Duration: 24 hours
DescriptionThis introductory course is just the beginning of a long and exciting way of studying machine learning. Instead of the classical academic approach (“mathematics – ML theory – examples – practice”), this training is primarily practice-oriented. Theory and mathematical background (how algorithms work and why they do work) are also very important. But they should be studied on a more reasonable basis at subsequent stages where the issues of improvements and optimization will arise.
The first example will start from a real-life task: there is a set of tables with initial data (in Excel), but it’s unclear what can be done with them and how one can apply “magic” Big Data to that. By using various machine learning techniques, you’ll learn how to find insights in this data and represent the outcomes in forms understandable by business customers (graphs, new simpler tables, etc.).
After that we’ll review the basic classes of tasks where machine learning is effective, and show examples of solving such tasks. But just using ready-made formulas is certainly ineffective – we’ll also pay attention to the interpretation of results and (to a large extent) to presentation of results to end users of data.
Part of the training will be devoted to discussing practical tasks that trainees deal with. We’ll try to formalize them and even predict possible difficulties in their implementation.
- Which tasks are better solved by machine learning and which are being solved. What will happen if instead of a Data Scientist you hire a non-specialist in a given domain (just a developer/analyst/manager), expecting that they will learn everything in the process.
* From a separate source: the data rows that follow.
First-principles data

According to PET-OMat-S+D3(BJ) (machine-learned potential), C₂₀H₁₈F₂N₂O₄ (space group P1̄) (under 1 GPa pressure) (remark: doubtful) has a lowest optical phonon frequency at Γ (imaginary shown as negative) of 47.00 cm^-1.
According to PBEsol, Sc2In3YN6 (space group P3m1) has a lowest optical phonon frequency at Γ (imaginary shown as negative) of 67.37 cm^-1, a mean electronic dielectric constant ε∞ of 9.524 and an orientationally averaged refractive index in the long-wavelength limit of 3.086.
At the rVV10 level, C20H20F6O4PS12 (space group P-1) (at 3 GPa) shows a lowest optical phonon frequency at Γ (imaginary shown as negative) of 44.19 cm^-1.
According to PBEsol, ZrRuCoAl (space group F-43m) has a lowest optical phonon frequency at Γ (imaginary shown as negative) of 218.4 cm^-1.
According to PET-OMat-S (machine-learned potential), Nb4Ga3 (space group I4/mmm) has a lowest optical phonon frequency at Γ (imaginary shown as negative) of 59.51 cm^-1.
At the PBEsol level, C1 O6 Si2 (space group C2) (+1.5% biaxial strain parallel to (001)) shows a lowest optical phonon frequency at Γ (imaginary shown as negative) of 124.8 cm^-1, a mean electronic dielectric constant ε∞ of 2.766 and an orientationally averaged refractive index in the long-wavelength limit of 1.663.
At the CHGNet 0.3.0 (machine-learned potential) level, Ti₂W₃O₁₂ (titanium tungsten oxide) (space group Pbcn) shows a lowest optical phonon frequency at Γ (imaginary shown as negative) of 16.41 cm^-1.
According to MACE-MPA-0 (machine-learned potential), Hg2 S1 Se2 Te1 Zn2 (space group Amm2) has a lowest optical phonon frequency at Γ (imaginary shown as negative) of 19.85 cm^-1.
At the PET-MAD-S 1.6 (machine-learned potential) level, Cd1 Hg3 S3 Se1 (space group Amm2) shows a lowest optical phonon frequency at Γ (imaginary shown as negative) of 17.23 cm^-1.
At the PBEsol level, Po1 Y1 (space group P6₃/mmc) shows a lowest optical phonon frequency at Γ (imaginary shown as negative) of 79.97 cm^-1.
At the PBEsol level, Li₃AuCl₄ (lithium gold chloride) (space group R3m) shows a lowest optical phonon frequency at Γ (imaginary shown as negative) of -64.50 cm^-1, a mean electronic dielectric constant ε∞ of 3.214 and an orientationally averaged refractive index in the long-wavelength limit of 1.793.
According to HSE06, W₂Ru₅Ni intermetallic (space group Amm2) has a lowest optical phonon frequency at Γ (imaginary shown as negative) of 101.7 cm^-1.
According to rVV10, Sb1 Sc1 Se1 Te2 (space group R3m) has a lowest optical phonon frequency at Γ (imaginary shown as negative) of 20.95 cm^-1.
At the MACE-MPA-0 (machine-learned potential) level, Hf₅RhCo₄ intermetallic (space group P4/mmm) shows a lowest optical phonon frequency at Γ (imaginary shown as negative) of 37.91 cm^-1.
According to PBEsol, InCuAl2O4 (space group P-6m2) (-0.75% uniaxial strain along [11-20]) has a lowest optical phonon frequency at Γ (imaginary shown as negative) of 58.23 cm^-1.
At the PBEsol level, Cu₈Sn₃ intermetallic (space group C2/m) shows a lowest optical phonon frequency at Γ (imaginary shown as negative) of 59.22 cm^-1.
At the PET-OMat-S (machine-learned potential) level, Co5Al2In (space group Cmmm) shows a lowest optical phonon frequency at Γ (imaginary shown as negative) of 114.8 cm^-1.
According to MACE-MPA-0 (machine-learned potential), VFe₂ intermetallic (space group Fd3̄m) has a lowest optical phonon frequency at Γ (imaginary shown as negative) of 81.96 cm^-1.
According to MACE-MPA-0 (machine-learned potential), Y₆FeAs₂ (yttrium iron arsenide) (space group P6̄2m) has a lowest optical phonon frequency at Γ (imaginary shown as negative) of 69.09 cm^-1.
According to Stillinger-Weber (force field), Hg4S2SeTe (space group I-42m) has a lowest optical phonon frequency at Γ (imaginary shown as negative) of 65.11 cm^-1.
At the r2SCAN+D3(BJ) level, C14H8N2 (space group P21) (at 1.5 GPa) (remark: doubtful: this method may have relaxed the cell to another structure than the given one) shows a lowest optical phonon frequency at Γ (imaginary shown as negative) of 38.28 cm^-1.
According to PET-OMat-S (machine-learned potential), CrFe2Ru (space group P4mm) (remark: not the ground state) has a lowest optical phonon frequency at Γ (imaginary shown as negative) of 153.0 cm^-1.
At the MACE-MPA-0 (machine-learned potential) level, cubic CsPbCl3 (space group Pm-3m) shows a lowest optical phonon frequency at Γ (imaginary shown as negative) of 18.33 cm^-1.
According to LDA, sudovikovite (PtSe₂) (+2.25% biaxial (0001) strain at constant perpendicular cell length) has a lowest optical phonon frequency at Γ (imaginary shown as negative) of 157.7 cm^-1.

Preparing, cleaning, and exploring data
- How to gain insight into initial business data (and find whatever order in it at all). Processing sequence. What can and should be done by domain analysts, and what should better be done by a Data Scientist. Priorities in solving a specific task.
Classifiers and Regressors
- Practice – well formalized tasks with prepared data. Differences between tasks (binary/nonbinary/probabilistic classification, regression), redistribution of tasks across classes. Examples of practical tasks classification.
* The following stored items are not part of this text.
Simulation summary

transition-state theory on optB88-vdW//r2SCAN+rVV10 predicts that tricarbonyl(cycloheptatriene)molybdenum adsorbed on a full inhibitor layer of aniline (bound by aniline → C6H6N* + ½ H2; 2.6 per nm²), less one molecule per cell, on clean (110) surface of molybdenum (1.54 nm² surface unit cell) (remark: not checked against measurements; the adsorbed molecule has taken so much charge that it has all but reacted; with estimated vibrations) has an Arrhenius E_des for intact molecular desorption at 250 °C of 4.64 eV, a log10[k_des,mol (s⁻¹)] at 150 °C of -34.0, a log10[k_des,mol (s⁻¹)] at 250 °C of -23.4 and a log10[k_des,mol (s⁻¹)] at 350 °C of -16.2.
HSE06 predicts that O vacancy near the amorphous SiO2/amorphous InGaZnO4 interface (at a depth of 3.3 Å in amorphous InGaZnO4 from interface 1, with 1 Ga, 1 In and 2 Zn nearest neighbors) (remark: one site in one model) has a M_tot (spin) for charge state +2 of 0.00 Bohr magnetons and a shortest interatomic distance across the vacant site, Ga-Zn, for charge state q = +2 of 3.01 Å.
binary-encounter-Bethe (BEB) theory on Hartree-Fock orbitals with an ωB97M-V threshold gives gaseous PdI (name: palladium monoiodide) (remark: not checked against measurements; its ionization threshold is unsure; Hartree-Fock's electronic state may differ from DFT's) a peak value of the total electron ionisation cross-section Q_ion of 11.4 Å² and a peak position of the electron-impact ionization cross section of 58 eV.
dielectric-dependent range-separated hybrid r2SCAN predicts that 2% biaxially compressed free-standing ML 2H-WS2 containing one Nb_W defect has a favoured charge state q for EF in the middle of the gap of -1 e, a maximum stable defect charge q_max of 0.00 e and a smallest stable q (signed) of -1 e.
ωB97M-V//r2SCAN+rVV10 gives the reaction O-H* + MoO2Cl2 → O-MoO2Cl* + HCl (first ligand exchange) on anatase TiO2(001) surface hydroxylated with 4.7 singly coordinated (terminal) OH per nm² (surface cell area 1.28 nm²) (remark: r2SCAN+rVV10 missed its lab check on barriers; a more strongly bound state lies off this path) a ΔE‡ (from the adsorbed state) of 0.56 eV and an overall reaction barrier, maximum energy rise from any state to a subsequent state, including product desorption of 0.71 eV.
harmonic transition-state theory on RPBE//rev-vdW-DF2 gives the reaction cyclo[C(CH3)(NCH3)N(CH3)Si]* → SiC(CH3)(NCH3)2* on Ru(10-11) (remark: only an estimate, as no saddle converged; further bonds break past the saddle) a lg(k_rev/s⁻¹) at 300 °C of 5.7.
HISS + one-dimensional multiphonon theory with HSE06 coupling predicts that a fluorine–hydrogen defect pair (F_i–H_i) in Ga1 In1 O4 Zn1 [P2/m] (cation-ordered structure, total magnetic moment 1 μB for q = +1 and 0 μB for q = 0) (remark: the same atoms are lower as another defect; other routes probably dominate; such values missed their lab check badly, and real capture can be far faster) has a direct multiphonon electron capture cross-section at 300 K, charge state +1 of 8.9e-20 cm² and a direct multiphonon-emission cross section for valence-band hole capture at 300 K, q = 0 of 1e-16 cm².
PBEsol on r2SCAN+rVV10 geometries predicts that wurtzite AlN with Mg replacing Al at the 180° domain wall on (21-30) (IDB*, 1 kink/2½ cells, kinks shift with the DW step, ε_biaxial = +4% ⊥ polar axis, q = -1, 1 defect/83 Å² of DW) (remark: not checked against measurements) has a total barrier to moving the same area of domain wall with no defect present of 0.581 eV.
PBEsol on r2SCAN+rVV10 geometries gives perovskite (SrTiO3)_8 containing 6 Sr-site La and 6 Ti-site Al (one quasi-random cell, stress-free, space group Ama2, pseudocubic axes a ≤ b ≤ c) (remark: not checked against measurements) a mean Born effective charge Z*aa of Sr of 2.56 e, a mean Born charge of strontium in the b direction of 2.83 e, a mean Sr Born charge Z* parallel to the c axis of 2.83 e, a mean Born effective charge Z*aa of La of 4.36 e, a mean Born charge of lanthanum in the b direction of 4.34 e and a mean La Born charge Z* parallel to the c axis of 4.34 e.
PBE0-D3(BJ) predicts that the gas-phase reaction PBr3 + H2O → PBr2(OH) + HBr has an absolute wavenumber of the transition state's imaginary normal mode of 339 1/cm, an O···H separation in the TS structure for the bond undergoing scission of 1.060 Å, a P···Br separation in the TS structure for the bond undergoing scission of 3.192 Å, a d(Br-H) of the forming bond in the transition state of 1.859 Å and a d(P-O) of the forming bond in the transition state of 2.000 Å.
CCSD(T)//ωB97X-D3(BJ) gives gaseous TiF2(OH)2 (name: difluorodihydroxotitanium) (remark: not checked against measurements; a large triples correction) a vertical detachment energy of the anion of 1.86 eV.
ωB97M-V//r2SCAN+rVV10 gives the ligand transfer O* + Hacnac → O-H* + acnac* (acnac = 4-iminopent-2-en-2-olate), which hands acnac to a top Zr atom (originally bonded to 6 O) on bare monoclinic ZrO2(-111) (1.33 nm² cell) (remark: not checked against measurements; the barrier may be largely the molecule's release from another site) a barrier height measured from the adsorbed state of 0.49 eV, a transition-state energy relative to the separated reactants of -1.71 eV and a transition-state energy relative to the final state, ETS − EFS of 0.60 eV.
HSE06 ΔSCF on r2SCAN+rVV10 geometries gives a C atom (in C8H19N2OW; bonded to 3 H and C; one of 6 alike) of the adsorbed product of the step O-W(NtBu)2(NMe2)* + H2O → O-W(NtBu)2(OH)* + HNMe2 (earlier: W(NtBu)2(NMe2)2 binds at O-H and loses NMe2 as HNMe2) on low-cristobalite SiO2 (101) facet terminated by single silanols at 4.9/nm² (adsorbate coverage of 0.61 per nm²) (remark: not checked against measurements; the product may have lower forms) a core-level C 1s binding-energy shift (relative to C bonded to 3 H and C in gaseous W(NtBu)2(NMe2)2) of 0.08 eV.
PBEsol + Boltzmann transport with a constant relaxation time gives CeMg2Si2-type BaPd2As2 (r2SCAN-relaxed structure) (remark: the same calculation in r2SCAN missed its lab check on Hall coefficients for a constant mean free path) a low-field Hall coefficient R0 for H ∥ a at T = 295 K of 1.88 ×10⁻¹⁰ m³/C, a low-field ordinary Hall coefficient RH at 295 K for B ∥ c of -1.42 ×10⁻¹⁰ m³/C and an orientationally averaged weak-field ordinary Hall coefficient at 295 K of 0.783 ×10⁻¹⁰ m³/C.
B3LYP-D4/C-PCM predicts that the third intermediate in the aqueous cleavage of the Si-N bond of Si(NH2)2F-NHSiH3 (a cluster model of silicon nitride) by F⁻ (6 further explicit waters, etchant at 1 mol/L, associative path; at this point: adduct) has a r(Si–N_leaving) of 1.738 Å, an interatomic distance between Si and O in the new bond of 1.672 Å and a bond angle between the newly attached and departing groups of 119 °.
PBE0-D3(BJ)//ωB97X-D3(BJ) gives the gas-phase dissociative electron attachment e⁻ + Ag(CNMe) → Ag + CNMe⁻ (as loosely held pieces) (CNMe: methyl isocyanide) (remark: not checked against measurements) a thermochemical threshold Eth(0 K) of 0.63 eV.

- Where and how to do clustering: exploring data, task setting check, and validation of results. Which cases can be reduced to clustering.
What is good
- How to evaluate results in a way that customers would do. Explaining unusual evaluations and reducing them to usual ones. Particular meaningless questions and what to reply to them. Cross validation and how it shouldn’t be done. Amazing examples of overfitting and how it gets into an even slightly inaccurate architecture.
How to improve a model
- What makes one model better than another: parameters, traits, and ensembles. Something about parameters. Traits in detail, with practice of building and competitions. How not to overdo with traits. A look into the abyss of tools for searching best parameters/traits/methods.
Graphs, reports, dealing with real-life tasks
- How to explain what’s happening in a plain language: to yourself, your team and clients. Better answers to meaningless questions. How to present three terabytes of results in one slide. Semi-automated tests, what process control points are really necessary. From real-life tasks to complete R&D process (“R&D in practice”) – reviewing and analyzing tasks from the audience.
- Understand what tasks can be solved with the help of machine learning (and find out that Big Data is just a subsection, not a mandatory requirement)
- Learn how to utilize initial methods of machine learning, and by using fast prototyping tools learn how to answer the question “Can you evaluate an actual income from possible implementation?”
- Highlight data that should be collected and what can be required from it in near future. Why “we want to store petabytes” – it’s not always just a whim
- Get prepared for more complex subjects, particularly to complete solutions of real complex business problems
- See how exactly machine learning fits with classical analytics. In particular, make sure that it’s unnecessary (or even harmful) to dismiss all existing analysts for concept implementation
- Project Managers who deal with data
- Technical Leads / Senior Developers in any data related projects
- Business Analysts
- Data Engineers
- Architects, System Designers
- Ability to read simple code in Python and to write in any script language.